By the 1960s after both white and capital flight, Camden went all-in on remaking its downtown for suburban commuters, demolishing hundreds of buildings over dozens of blocks to build the massive approach to the Benjamin Franklin Bridge. Utilizing dual funding streams from both the 1956 Federal Highway Act (which provided 90% federal financing for the highway) and the 1949 Federal Housing Act (which provided 66.3% federal financing for “urban renewal” and “slum clearance” projects), New Jersey officials coupled highway construction with “slum clearance” projects, wiping out whole blocks, as seen in the second image. Between 1963-1968 approximately 3,000 units of low-income housing were demolished in Downtown Camden, to be replaced with around 100 units of “Section 8” housing. (Source: Poverty & Race Research Action Council, 2002.)

Even before the large-scale freeway and “urban renewal” projects of the 50s and 60s, Downtown Camden had already suffered significantly from America’s haphazard and maximalist adoption of the automobile as the absolute preferred method of urban transportation. This was mainly due to the opening of the Delaware River Bridge in the late 1920s (now known as the Benjamin Franklin Bridge), which connected Camden to Philadelphia across the river. Unlike the great East River bridges of New York City—which served as catalysts for the development on both sides of the river, in Brooklyn, Queens, and Manhattan alike—the effect of Philadelphia’s bridge was to decimate its neighbor, Camden. 

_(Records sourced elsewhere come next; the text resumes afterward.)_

fcc gold
functional: revPBE
second-order elastic constant C<sub>44</sub>: 24.29 GPa
Voigt-Reuss-Hill Poisson ratio ν<sub>VRH</sub>: 0.436
polycrystalline longitudinal elastic wave velocity v<sub>l</sub>: 2.905 km s⁻¹
v<sub>t</sub> (polycrystal): 0.979 km s⁻¹
elastic Debye temperature θ<sub>D</sub>: 125.8 K
experiment: C44 = 42.1 GPa (cubic, single crystal), Poisson's ratio = 0.42 (fcc), longitudinal speed of sound = 3.24 km/s (polycrystal, 295 K), transverse speed of sound = 1200 m/s, or 1.2 km/s (293 K, hard drawn), Debye temperature = 170 K (approximate)

rhombohedral CuZnO<sub>2</sub> (R3m)
functional: MACE-MPA-0 (machine-learned potential)
second-order elastic constant C<sub>44</sub>: 17.53 GPa
Voigt-Reuss-Hill Poisson ratio ν<sub>VRH</sub>: 0.409
polycrystalline longitudinal elastic wave velocity v<sub>l</sub>: 5.216 km s⁻¹
v<sub>t</sub> (polycrystal): 2.044 km s⁻¹
elastic Debye temperature θ<sub>D</sub>: 300.4 K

First-principles data

crystal & space group & system & theory & EA [eV] \\
\hline
(100)-oriented Rb$_{3}$AuI$_{2}$ surface & No. 139 & 10.2 Å thick film & SOGGA & 1.93 \\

Whereas in NYC, the Brooklyn, Manhattan, Williamsburg, and Queensboro bridges were all built primarily to serve rail transit, pedestrians, and commercial vehicles (originally, at least*); in Philadelphia, the Benjamin Franklin Bridge primarily served automobiles, with comparatively meager transit provisions (a short, three-station shuttle train between Camden City Hall and Market Street and dedicated streetcar tracks that were never used before being replaced with more car lanes). Thus, while in New York City the bridges tied the communities on both sides of the bridge closer together, in this instance the bridge turned Camden into a suburban on-ramp for the larger Philadelphia across the river.** 

Later extensions to the bridge train, rebranded the “PATCO Speedline” in the 60s, on the Philly side only further served the area immediately around Center City, while on the Jersey side extensions only served massive suburban park-and-rides. Thus, while PATCO is built to and operates at rapid transit standards, in effect it acts as a suburban commuter train to Center City.

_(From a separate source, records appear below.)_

First-principles data

gaseous NbMe2, name: dimethylniobium by r²SCAN-D4//ωB97X-D3(BJ) (remark: the doublet is spin-contaminated, so the true gap may differ much) -> electronic spin-state splitting E_doublet − E_quartet 0.32 eV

DFT results

[a learned potential, on a structure that the potential relaxed and DFT didn't] Nd6Mg23 (Fm-3m): volume by a learned potential, on a structure that it relaxed and DFT didn't = 25.38 Å³ per atom, formation energy by a learned potential, on a structure that it relaxed and DFT didn't = -0.056 eV per atom, energy above rivals by a learned potential, on a structure that it relaxed and DFT didn't = 35 meV per atom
With SevenNet-l3i5 (machine-learned potential), we obtain for a neutral palladium-site vacancy in LaPd2O4 (space group I4_1/a) (28 atoms per supercell, pure elements as reference) an energy of formation of 2.99 eV.
Calculations on a neutral Mn-on-Zn antisite in Mn2ZnC (space group P63/mmc) (32-atom cell, from the pure elements) with rMS-RPBEl (remark: doubtful: it includes the strain energy of another functional's geometry) yield an energy of formation of 0.46 eV.
Calculations on a neutral aluminum-site vacancy (next to 3 Ag and 9 Al) in Ag2Al3 (space group R-3m) (supercell size: 35 atoms, chemical potential limit: Al-rich) with MACE-MPA-0 (machine-learned potential) yield an energy of formation of 0.60 eV.
With r2SCAN, we obtain for neutral rhodium on the scandium site in ScRh2NiB (space group P4/mmm) (30 atoms per supercell, pure elements as reference) an energy of formation of 5.06 eV.
Calculations on neutral oxygen in an interstitial position in Sc6AsP2Sb3 (space group C2/m) (36 atoms per supercell, pure elements as reference) with BEEF-vdW (remark: doubtful: it includes the strain energy of another functional's geometry) yield an energy of formation of -1.87 eV.
Calculations on a neutral hydrogen-site vacancy in SrHOI (space group C2/m) (32 atoms per supercell, pure elements as reference) with PBEsol yield an energy of formation of 3.02 eV.
Calculations on a neutral Sn-on-Te antisite (next to 2 Ba and 4 Sn) in BaSn2Te3 (space group Pmc21) (24-atom cell, from the pure elements) with MACE-MPA-0 (machine-learned potential) yield an energy of formation of 1.39 eV.
Calculations on a neutral bromine-site vacancy in Cs2TeCl4Br2 (space group I4/mmm) (36 atoms per supercell, pure elements as reference) with PBEsol yield an energy of formation of 1.72 eV.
* Rb3Np2ZrSe6 in C2/m: r2SCAN+rVV10 nearest neighbours (Zr–Se) 2.76 Å, nearest neighbours (Np–Se) 2.92 Å, nearest neighbours (Rb–Se) 3.35 Å
* Br3Cl3NbRb in No. 160: r2SCAN+rVV10 nearest neighbours (Nb–Cl) 2.37 Å, nearest neighbours (Nb–Br) 2.52 Å, nearest neighbours (Rb–Cl) 3.56 Å
* AuCa3Ge2Sn3 in No. 189: r2SCAN nearest neighbours (Sn–Ge) 2.89 Å, nearest neighbours (Au–Sn) 2.94 Å, nearest neighbours (Ca–Au) 3.08 Å
* Ag9AlS6 in P1: r2SCAN nearest neighbours (Al–S) 2.24 Å, nearest neighbours (Ag–S) 2.47 Å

In the 1930 aerial in the second image the original bridge landing Camden can be seen (featuring the never-used streetcar station, pedestrian plaza, and manicured lawns). By the 1950s (as seen in the first image) mid-century transportation engineering had already begun, as the plaza had been wiped out in favor of expanded vehicular access. The bridge pelted downtown Camden with automobiles as it became the primary conduit to and from Philadelphia and the new New Jersey suburbs. The air quality had significantly deteriorated due to exhaust and what had previously been residential streets became clogged with bridge traffic. In the end, the government determined that automobile access to the bridge was more important than Downtown Camden itself, so the neighborhood was razed.

Footnotes

*Though, of course, Robert Moses and his Triborough Bridge and Tunnel Authority eventually reconfigured the bridges, removing the streetcars on all four and eliminating rail on the Brooklyn and Queensboro Bridges entirely.

**To some extent, Philadelphia had waited too long to build its bridge. Whereas the East River bridges in NYC had been built between 1880-1910—when automobiles were still just a novelty—the Ben Franklin Bridge was built in the late 20s, at which point cities had already begun deprioritizing transit at the expense of cars.